Peanut Butter Buttercream:

  • 8 ounces salted butter, room temperature
  • 8 ounces granulated sugar
  • 4 ounces egg whites
  • ½ teaspoon salt
  • 3/4 cup creamy peanut butter we used Skippy, 200 g

Chocolate Ganache:

  • 5 oz chocolate
  • 4 tablespoons butter 57 g
  • 3/4 cup sugar 150 g
  • 3/4 cup heavy cream 180 ml
  • 2 teaspoons vanilla 10 ml
  • Pinch of salt

Instructions

Cake:

  • Whisk together sugar, flour, cocoa powder, baking soda, baking powder, and salt until evenly combined.
    Mixing Cake ingredients
  • Add vanilla, eggs, buttermilk, and oil and stir until combined.
  • Stir in the hot coffee quickly so it is evenly distributed. The batter will be thin.
    Chocolate cake batter
  • Pour the batter into a greased and floured 16×10″ sheet pan. Bake at 350°F for about 15–20 minutes, or until a toothpick inserted in the center comes out clean.
  • Set the cake aside to cool completely before assembling.

Ganache:

  • Place chocolate, butter, salt, and vanilla in a bowl.
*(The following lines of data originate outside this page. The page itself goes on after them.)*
Values estimated by a neural network for real and hypothetical materials (not calculations)

With ML-HSE06, we obtain for the (11-2) RbRuV2O7 surface [P2/c] (from the bulk band edges) a valence band maximum below the vacuum level of 6.41 eV.

With ML-r2SCAN, we obtain for the (11-20) RbYTeSe surface [R3m] (from the bulk band edges) a valence band maximum below the vacuum level of 4.34 eV.

Calculations on the (100) AgSSnN surface [C2/c] (from the bulk band edges) with ML-HSE06 yield a valence band maximum below the vacuum level of 5.81 eV.

Calculations on the (01-1) C23H16S surface [P-1] (from the bulk band edges) with ML-HSE06 yield a valence band maximum below the vacuum level of 5.14 eV.

Calculations on the (100) K2Mg3F8 surface [C2/m] (from the bulk band edges) with ML-HSE06 yield a valence band maximum below the vacuum level of 7.07 eV.

With ML-HSE06, we obtain for the (0001) W3Br2S4 surface [P-6m2] (from the bulk band edges) a valence band maximum below the vacuum level of 5.24 eV.

Calculations on the (100) Cs5BiO4 surface [C2/m] (from the bulk band edges) with ML-r2SCAN+rVV10 yield a valence band maximum below the vacuum level of 1.98 eV.

Calculations on the (11-20) surface of SrMg2As2 [P-3m1] (from the bulk band edges) with ML-HSE06 yield a valence band maximum below the vacuum level of 4.41 eV.

Calculations on the (110) GeOS surface [P213] (from the bulk band edges) with ML-HSE06 yield a valence band maximum below the vacuum level of 7.75 eV.

Calculations on the (331) Ag6MoS2O12 surface [Fd-3m] (from the bulk band edges) with ML-HSE06 yield a valence band maximum below the vacuum level of 6.56 eV.

With ML-HSE06, we obtain for the (01-12) AgMn2(PO4)3 surface [R-3c] (from the bulk band edges) a valence band maximum below the vacuum level of 8.60 eV.

Calculations on the (310) Zr3Ni4Bi2Sb2 surface [I-42m] (from the bulk band edges) with ML-r2SCAN yield a valence band maximum below the vacuum level of 4.34 eV.

Calculations on the (101) Mg2ZnSi3Ag6S12 surface [I-42m] (from the bulk band edges) with ML-r2SCAN yield a valence band maximum below the vacuum level of 5.88 eV.

With ML-HSE06, we obtain for the (001) facet of Cs3GeO3(NH2) [P-1] (from the bulk band edges) a valence band maximum below the vacuum level of 4.03 eV.

Calculations on the (21-31) facet of CrSi2 (chromium disilicide) [P6222] (from the bulk band edges) with ML-r2SCAN yield a valence band maximum below the vacuum level of 4.42 eV.

With ML-r2SCAN+rVV10, we obtain for the (10-12) Ra3Te2Se surface [P-3m1] (from the bulk band edges) a valence band maximum below the vacuum level of 4.51 eV.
Values estimated by a neural network for known or invented materials.

Within ML-DFT (r2SCAN), Co2NiAs3P6 (space group P2_1) (remark: probably metallic, and in good metals electrons carry most of the heat) is found to have a minimum phonon thermal conductivity of 1.40 W m⁻¹ K⁻¹.

Zr2TaCu3Al2 intermetallic (space group P3m1) was studied in ML-DFT (r2SCAN) (remark: probably metallic, and in good metals electrons carry most of the heat), where its minimum phonon thermal conductivity equals 1.01 W m⁻¹ K⁻¹.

Estimates, from a fitted model

For each compound: ML-estimated highest phonon frequency [THz]; ML-estimated Young's modulus [gigapascals]; ML-estimated formation enthalpy [eV/atom]
K2TeIrPb2O8: 22.1 72 -1.4
NiCs2SeO5: 26.2 36.0 -1.4
Y0.98In0.02Nb7O19: 28.1 148 -3.0
LaIr2P2: 12.7 187 -1.1
KAuO5: 28.7 31.6 -0.50
CsY(TeO3)2: 23.7 48.7 -2.1
Tl2MnCl4: 6.75 22.9 -1.3
Bi2PdNiO6: 18.3 121 -1.1
RbBaO: 8.83 13.0 -1.7
CaSnP2O8: 35.6 114 -2.7
K2Mn(NO3)2: 41.1 30.7 -1.1
CsScI3Cl: 8.22 19.4 -1.8
CsErH4: 41.7 34.3 -0.49
LaCuPS4: 16.0 60 -1.2
Al6Ce: 11.6 120 -0.31
Rb2RuO3 (space group Pnma): 21.2 46.5 -1.5
AsCs6HS5: 26.8 16.6 -1.1
MgNi(GeN2)2: 25.4 218 -0.43
Ba2CaOs0.75Ir0.25O6: 23.2 141 -2.5
Sr5N3BrO15: 43.2 56 -1.7
Tb3MoO6Cl3: 24.2 115 -3.0
RbNiC2: 58.9 41.3 0.15
cubic NaPdF3 (space group #221): 14.3 53 -2.1
monoclinic C6OS4 (space group #14): 61.8 13.3 0.18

Within ML-HSE06, In2Ba2K2Si2F3 (Cmc2_1, No. 36) is found to have an estimated band gap of 0.00 eV. Within ML-HSE06, Nb4Ti5Al2Li4O25 (P1, No. 1) is found to have an estimated band gap of 4.11 eV. Within ML-HSEsol, AlIn2Se4 (I-42m, No. 121) is found to have an estimated band gap of 0.00 eV. Within ML-HSE06, BaOF (Pmmn, No. 59) is found to have an estimated band gap of 4.72 eV. Within ML-HSE06, NbNdBa2O6 (P2_1/c, No. 14) (remark: 4f levels left out) is found to have an estimated band gap of 4.58 eV. Sr2Sb3O9F (R-3) was studied in ML-HSE06+D3, where its estimated band gap equals 3.95 eV. Na2Si(OH)6 (P-3) was studied in ML-HSE06, where its estimated band gap equals 6.89 eV. PaScCl6 (C2/m, No. 12) was studied in ML-HSE06, where its estimated band gap equals 1.00 eV. KNbIBr3O (C2) was studied in ML-HSE06, where its estimated band gap equals 2.02 eV. Mo3Te4S2 (P2_1/m, No. 11) was studied in ML-HSE06, where its estimated band gap equals 0.13 eV. N8H6FKO3 (P21/c) was studied in ML-HSE06, where its estimated band gap equals 5.44 eV. Within ML-HSE06, AlNa2SiO3N (Pmn2_1, No. 31) is found to have an estimated band gap of 4.76 eV. Ca4Sr3BaO16 (Cmcm, No. 63) was studied in ML-DD-r2SCANH with spin-orbit coupling, where its estimated band gap equals 6.31 eV. Within ML-HSE06, CaAsBSe4 (C2/m, No. 12) is found to have an estimated band gap of 1.86 eV. TaKH2Cl8 (P-1, No. 2) was studied in ML-HSE06, where its estimated band gap equals 3.99 eV. Within ML-HSE06, Ho5Sb4Se (I4/m, No. 87) (remark: 4f levels left out) is found to have an estimated band gap of 0.00 eV. KGeBS4 (P2_1, No. 4) was studied in ML-HSE06, where its estimated band gap equals 3.58 eV. Within ML-HSE06, MgCaO2 (P4/nmm, No. 129) is found to have an estimated band gap of 5.35 eV. Within ML-HSE06, Ta2ZnO5 (Pmmm, No. 47) is found to have an estimated band gap of 0.04 eV. Within ML-GW (G0W0@HSE06), C24H16F4N2O4 (P-1, No. 2) is found to have an estimated band gap of 5.01 eV. Cd4GeO6 (I-42d) was studied in ML-HSE06, where its estimated band gap equals 1.88 eV. Na3V3O8 (C2/c) was studied in ML-HSE06, where its estimated band gap equals 3.01 eV. Within ML-HSE06, BeZnSn2Te4 (Pc, No. 7) is found to have an estimated band gap of 1.14 eV. Ti4YLa3O14 (R-3m, No. 166) was studied in ML-HSE06, where its estimated band gap equals 4.48 eV. Within ML-HSE06, Mg4Al3Os(HAsO4)4(AsO4)4·8H2O (P1, No. 1) is found to have an estimated band gap of 2.62 eV. Within ML-HSE06, ordered SbTe0.5S2.5 (Pmmn, No. 59) is found to have an estimated band gap of 0.98 eV. MnAg3I2F6 (C2/m, No. 12) was studied in ML-HSE06, where its estimated band gap equals 0.00 eV. Within ML-HSE06, Zn21Co3GeAsSe25 (F-43m) is found to have an estimated band gap of 1.20 eV. CoCa3Rb8Cl16 (Pnma, No. 62) was studied in ML-HSE06, where its estimated band gap equals 4.65 eV. Within ML-HSEsol, Al2HgO4 (I-4, No. 82) is found to have an estimated band gap of 3.37 eV. IrSnSr2O6 (P2_1/c, No. 14) was studied in ML-HSE06, where its estimated band gap equals 1.36 eV. ZrC16Cl2O7F10 (P-1, No. 2) was studied in ML-HSE06, where its estimated band gap equals 3.21 eV.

Machine-learning estimates for materials that may not exist (not first-principles results).

When amorphous Zn53In44Ga3 oxide is calculated with ML-r2SCAN+rVV10 (remark: a learned potential made the glass), the ΔEf is -1.66 eV atom⁻¹.

We ran ML-r2SCAN+rVV10 on P63/mmc Ta2AlC(0001) on I4/mmm SnF4(001) (remark: this method failed a lab check) and found that its work of separation W_sep is 2.43 J/m^2.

In a small saucepan over medium heat, warm the cream and sugar until hot but not boiling.
  • Pour the hot cream and sugar over the chocolate mixture and let sit for 1 minute, then stir until smooth.
  • Chill the ganache in the refrigerator until cooled and firm but still spreadable—about 30 minutes to 1 hour. It should be firm enough to support the frosting.

Peanut Butter Buttercream:

  • Cut softened butter into tablespoon pieces.
  • Set 2 inches of water in a saucepan and bring to a simmer. Place a heatproof bowl over the pan (bowl should not touch the water). Add sugar, egg whites, and salt to the bowl and whisk while heating until the sugar dissolves and mixture reaches about 120°F.
  • Transfer the bowl to a stand mixer and whip on high until the mixture is thick, glossy, and holds stiff peaks.
  • Reduce mixer speed to medium and add butter one tablespoon at a time until incorporated. Lower speed to add peanut butter, then increase to medium until smooth. Set aside.

Assembly:

  • When all components are ready, cut the cooled cake into three equal rectangular layers.
  • Spread a thin layer of ganache on the first layer (you can pipe a ganache border to contain the buttercream). Spread about half the peanut butter buttercream over the ganache. Repeat with the next layer and remaining buttercream. Finish with a thin top layer of ganache. Trim edges for a clean rectangular presentation; leaving the sides exposed is optional.